From their humble roots as a tribute to Earth — symbolically reflected in a name that points both to the Seattle band and the legendary amplifier brand — the entity formed by Greg Anderson and Stephen O’Malley has reached a sphere of influence that far transcends those boundaries drawn at the end of the last century. From the doom genealogy reinvented in earlier bands such as Burning Witch or Goatsnake, to the altar erected to Earth 2: Special Low-Frequency Version in Grimmrobe Demos and ØØ VOID, Anderson and O’Malley put forward a maxim — “Maximum Volume Yields Maximum Results” — that has since been continuously extrapolated into new dimensions, dragging along in its riffing a whole horde of followers from the most diverse backgrounds and sensibilities: metalheads, noiseniks, scholars of experimental music, potheads in league with the dark side, and rootless wanderers generally drawn to music of transcendence and hypnosis.
Approaching three decades of activity and having counted a diverse cast of collaborators over that time — from the regular presence of Attila Csihar (Mayhem) and Oren Ambarchi to more occasional contributions from figures such as Julian Cope, Eyvind Kang, John Wiese or Hildur Guðnadóttir — Sunn O))) have given life to a kind of theatre. The robes, the extreme volume and the curtains of smoke on stage are nothing less than the theatrical embodiment of an entire occult folklore — forged in their own language with Flight of the Behemoth in 2002. Into this language flow currents of metal, drone, noise, contemporary composition and a constant minimal/maximal duality within a slow-motion stream that regenerates itself with every new incursion. From the feedback-forged rituals and invocations of the White diptych, to the suspended icy fury of Scandinavian black metal in Black One, to the almost orchestral arrangements of Monoliths & Dimensions and its later, stripped-down and more metal-driven reaffirmation with Kannon, through to the most recent statement of all this — clearly expressed in the title — in Life Metal, not to mention symbiotic collaborative records with Boris, Ulver and Scott Walker — R.I.P. — Sunn O))) continue to rewrite their own nature at the deliberate pace that belongs to them by right.

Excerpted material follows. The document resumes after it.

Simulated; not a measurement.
{"formula": "Ba(PF6)F", "space_group": "P-1", "property": "lattice thermal conductivity", "of": {"temperature_K": 300}, "method": {"name": "the phonons' Boltzmann equation with three-phonon, four-phonon and isotope scattering, and wave-like tunnelling between branches, on forces from r²SCAN", "program": "The DFT code, phono3py 4.13 and FourPhonon 1.3, with our own scripts for the force constants", "known_error": "In our tests near 300 K, some in PBEsol, crystals that were too anharmonic for this method or had imaginary modes came out at 0.3 to 4 times the measured value."}, "notes": ["The crystal is taken as perfectly ordered, and any mixing of its elements on one kind of site, as in a solid solution, would usually lower the conductivity, and greatly if their masses differ widely.", "Wavevectors q are in the reciprocal axes of the conventional cell.", "The remaining notes are on the crystal's structure and ground state.", "The gap of a halide in r²SCAN is typically 25 to 35% too narrow, by our tests."], "caution": "Some of these results are doubtful; see the notes after them.", "values": {"conductivity_W_per_m_K": null}, "structure": {"cell": {"a": 4.705, "b": 7.306, "c": 7.516, "alpha": 106.23, "beta": 102.12, "gamma": 90.3}, "sites": [["Ba", "2i", 0.1691, 0.3317, 0.2772], ["P", "2i", 0.3576, 0.1907, 0.7951], ["F", "2i", 0.1096, 0.0691, 0.8459], ["F", "2i", 0.1492, 0.1808, 0.5941], ["F", "2i", 0.2149, 0.386, 0.8942], ["F", "2i", 0.2837, 0.5905, 0.5946], ["F", "2i", 0.3951, 0.6865, 0.2478], ["F", "2i", 0.4367, 0.7954, 0.9973], ["F", "2i", 0.5048, 0.0045, 0.2964]], "relaxed_in": "r²SCAN", "starting_structure": "a guess, made by putting other elements into another crystal's structure, and relaxing or resizing it with learned potentials"}, "ground_state": {"method": "r²SCAN", "program": "dft", "energy_above_hull_meV_per_atom": 0, "magnetic_order": "none"}, "notes_on_the_results": {"notes": ["The conductivity isn't settled, since the calculation gives its phonons a mean width of 10.3% of their frequencies, which is too wide for the method, whose limit is 8%. That width may be the method's error, since the crystal has stiff bonds, with phonons up to 915 cm⁻¹, and where such bonds swing, as in a molecular ion, this method can overstate four-phonon scattering. Without four-phonon scattering, whose calculated rates are unsure once they are so high, the mean width would be 2.1%. The fitted force constants give no imaginary phonon.", "The solution itself came to 0.75 W/(m K), as a mean over directions. That and the figures below may be far off, and count as no values. In our tests, crystals that were too anharmonic mostly came out at 0.4 to 0.9 times their measured conductivities, but CuI at 4 times. The force constants were fitted to the forces in 142 randomly displaced supercells, with Born charges found by perturbation theory with r²SCAN.", "By direction, the solution came to 1.12 W/(m K) along a, 0.56 along b and 0.62 along c, and its principal values are 0.54, 0.59 and 1.13. The lowest lies 23° from the normal to a and c.", "The heat capacity is 2.31 MJ/(m³ K). In displacements as large as classical thermal motion's, the cubic forces are 13% of the harmonic ones. The strongest bonds set that figure, which says little of a loosely held atom. Over all the modes, most of which carry little heat, the phonons' widths are on average 10.3% of their frequencies, and would be 2.1% without four-phonon scattering. Four-phonon collisions make 27% of the scattering of those that carry the heat.", "Half of the heat is carried by phonons below 45 cm⁻¹, and nine tenths below 303, in a spectrum that reaches 915 and whose widest gap runs from 575 to 723. Half is carried by free paths of over 2.6 nm, in modes that hold 1.9% of the heat capacity. Half is carried by phonons that are faster than 1.9 km/s, and half by those that live longer than 1.5 ps. These medians follow whichever modes still carry the heat, so more scattering can raise them. Those figures are of the mean over directions. In the worst one, half of the heat is carried by modes that hold 0.49% of the heat capacity, and the carriers' velocities have a median component that way of 1.2 km/s, and their lifetimes a median of 2.6 ps. In the best, those are 2.1%, 1.6 km/s and 0.96 ps.", "By frequency, in steps of 50 cm⁻¹ from zero, the shares of the heat are 53, 9, 9, 3, 3, 12 and 6%, with 4% above 350. By branch, counted from the lowest at each wavevector, the first 6 carry 16, 23, 16, 1, 1 and 2%, and the other 48 together 41%.", "These are the 8 modes with the largest shares of the heat on this mesh of 441 wavevectors, each with its number of equivalent wavevectors, its frequency, speed and lifetime, and their joint share: branch 3 at q = (1/9, 0, 0), ×2, 31 cm⁻¹, 3.7 km/s, 5.1 ps, 2.4%; branch 3 at q = (0, 1/7, 0), ×2, 24 cm⁻¹, 3.4 km/s, 6.0 ps, 1.9%; branch 3 at q = (0, 1/7, −1/7), ×2, 32 cm⁻¹, 3.8 km/s, 4.7 ps, 1.9%; branch 3 at q = (0, 0, 1/7), ×2, 23 cm⁻¹, 3.4 km/s, 5.3 ps, 1.6%; branch 2 at q = (0, 0, 1/7), ×2, 14 cm⁻¹, 2.1 km/s, 12 ps, 1.5%; branch 2 at q = (0, 1/7, 0), ×2, 14 cm⁻¹, 2.0 km/s, 9.7 ps, 1.1%; branch 3 at q = (1/9, −1/7, 0), ×2, 36 cm⁻¹, 3.3 km/s, 3.1 ps, 1.0%; branch 2 at q = (1/9, −1/7, 0), ×2, 23 cm⁻¹, 2.6 km/s, 5.2 ps, 1.0%. The modes nearest Γ also stand for the longer waves that the mesh misses, so their shares, and those of the lowest frequencies, depend on the mesh. The four-phonon rates are sampled at random, so the lifetime and share of a mode that is scattered mostly that way can be far off.", "It would be 58% higher without four-phonon scattering, the same with one isotope of each element, and the same by relaxation times, which treat every collision as resisting the flow. The rise without four-phonon scattering is more than those collisions' share suggests, partly since it rests on modes with little other scattering, which are sampled coarsely. Tunnelling between modes gives 37% of it, or 0.28 W/(m K), which is left out of the shares of the heat above. Our own correction for the longest sound waves, which phono3py's mesh samples poorly, gives 7% of the conductivity. In grains of 100 nm, whose walls scatter every phonon, it is 0.72 W/(m K), or 96% as much. That includes 0.28 W/(m K) of tunnelling, which was calculated again with the walls' scattering added to the modes' widths. Of the heat in those grains, tunnelling aside, half is carried below 49 cm⁻¹ and nine tenths below 308, and the lowest three branches carry 52%. With tunnelling, the conductivity within such a grain is 1.09 W/(m K) along a, 0.53 along b and 0.59 along c. Tunnelling isn't calculated again for the mean values without four-phonon scattering and with one isotope of each element, but is held at 0.28 W/(m K).", "By the fitted force constants, the lowest optical mode at Γ is 54 cm⁻¹, with 68% of its kinetic energy on Ba and 26% on F; and the lowest mode of the waves that double the cell, at q = (0, 1/2, 0), is 32 cm⁻¹, with 58% of its kinetic energy on Ba and 34% on F. Under 40 cm⁻¹ the fit can be off by tens of cm⁻¹, and can hide a weak instability. A mode can be low because its atoms are heavy, so these shares needn't show which atom is held most loosely.", "At 300 K its phonons are strongly damped. Heat then also shifts their frequencies, which is left out, and can change the value by a third or more. The widths and the four-phonon share may be too high, and the conductivity too low, since the crystal has stiff bonds, with phonons up to 915 cm⁻¹, and where such bonds swing, as in a molecular ion, this method can overstate four-phonon scattering.", "A separate calculation of its harmonic spectrum, by frozen waves, found no imaginary mode at its own wavevectors."]}, "run_times": {"this_property": ["Drawing of randomly displaced supercells: 3 s on 4 vCPUs (AMD EPYC).", "r²SCAN single point, 106 runs: from 6 s (54 atoms, 2×2×2 k-mesh) to 26 s (90 atoms, 2×2×2 k-mesh) on 16 vCPUs (AMD EPYC), summing to 19 min.", "r²SCAN single point, 40 runs: from 8 s (54 atoms, 4 k-points) to 19 s (90 atoms, 2 k-points) on 4 vCPUs (AMD EPYC), summing to 8.7 min.", "r²SCAN DFPT permittivity and Born charges with their ground state (18 atoms, 45 k-points, further k-points of its own for the field's response): 12 s on 16 vCPUs (AMD EPYC).", "phono3py and FourPhonon, phonon Boltzmann transport with three-phonon scattering and randomly sampled four-phonon processes, after a fit of force constants to given forces (18 atoms, 441 three-phonon q-points): 12 min on 16 vCPUs (AMD EPYC).", "Together these used 8.8 vCPU-hours."]}}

Now they open a new chapter with an appropriately self-titled record on the legendary Sub Pop — the very label that released Earth 2 back in 1993, as if completing a cycle — where, for the first time, all the music was created solely by the duo of Anderson and O’Malley, reportedly in a relaxed environment free from pressure. As if rediscovering their Essence. A key word for a sound that is as primordial in its origins as it is infinite in its ambition.